» **Exercise brief**: Starting at the first line of the data below, retype every line up to and including the one containing "With r2SCAN, we obtain for B4PAs2Sb".
Excerpted records Block Start
Calculated properties

With r2SCAN, we obtain for B4PAs2Sb (#25) (under biaxial strain of +0.5% in the (100) plane) a lattice constant a of 3.412 Å, a lattice constant b of 3.436 Å, a lattice constant c of 9.771 Å, a density of 5.014 g/cm³, a mean distance to the nearest neighbour of 2.076 Å and a shortest distance from P to its first shell of neighbours of 2.023 Å.

With r2SCAN, we obtain for scheelite-type barium molybdate (under biaxial strain of +0.75% in the (001) plane) a lattice constant a of 5.658 Å, a lattice constant c of 12.66 Å, a density of 4.873 g/cm³, a mean distance to the nearest neighbour of 1.935 Å, a shortest distance from Mo to its first shell of neighbours of 1.773 Å and a longest distance from Mo to its first shell of neighbours of 1.773 Å. Measurements on unstrained BaMoO4 (I41/a) find a density of 4.975 g/cm³ (298 K). Measurements on unstrained BaMoO4 (tetragonal, I41/a) find a = 5.608, c = 12.702 Å (solid-state reaction at 900 C for 15 h, powder XRD).

Calculations on thallium astatide (#225) with r2SCAN yield a lattice constant a of 7.161 Å, a density of 7.494 g/cm³ and a mean distance to the nearest neighbour of 3.581 Å.

With r2SCAN+D3(BJ), we obtain for In3GaSe3S (#160) a lattice constant a of 3.914 Å, a lattice constant c of 49.72 Å, a density of 5.159 g/cm³, a mean distance to the nearest neighbour of 2.569 Å, a shortest distance from Ga to its first shell of neighbours of 2.510 Å and a longest distance from Ga to its first shell of neighbours of 2.613 Å.

With r2SCAN, we obtain for GaAl3PAs3 (#6) a lattice constant a of 5.620 Å, a lattice constant b of 3.976 Å, a lattice constant c of 7.953 Å, a density of 3.797 g/cm³, a mean distance to the nearest neighbour of 2.415 Å and a β of the conventional cell of 90.03 °.

Calculations on HfRhPtZn (#119) with r2SCAN yield a lattice constant a of 4.147 Å, a lattice constant c of 7.231 Å, a density of 14.47 g/cm³ and a mean distance to the nearest neighbour of 2.751 Å.

Calculations on periclase (magnesium oxide) with r2SCAN yield a lattice constant a of 4.204 Å, a density of 3.602 g/cm³, a mean distance to the nearest neighbour of 2.102 Å and a shortest distance from Mg to another atom of 2.102 Å. When MgO (Fm-3m) is measured, a = 4.21 Å (powder, X-ray diffraction) and the density is 3.6 g/cm³ (periclase, specific gravity).

Calculations on Ga2Se2Te (#166) (under biaxial strain of +1% in the (0001) plane) with r2SCAN+rVV10 yield a lattice constant a of 3.813 Å, a lattice constant c of 28.43 Å, a density of 5.914 g/cm³, a mean distance to the nearest neighbour of 2.601 Å, a shortest distance from Te to its first shell of neighbours of 2.974 Å and a longest distance from Te to its first shell of neighbours of 2.974 Å.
Excerpted records Block End
» **Answer box**:
Calculated properties

With r2SCAN, we obtain for B4PAs2Sb (#25) (under biaxial strain of +0.5% in the (100) plane) a lattice constant a of 3.412 Å, a lattice constant b of 3.436 Å, a lattice constant c of 9.771 Å, a density of 5.014 g/cm³, a mean distance to the nearest neighbour of 2.076 Å and a shortest distance from P to its first shell of neighbours of 2.023 Å.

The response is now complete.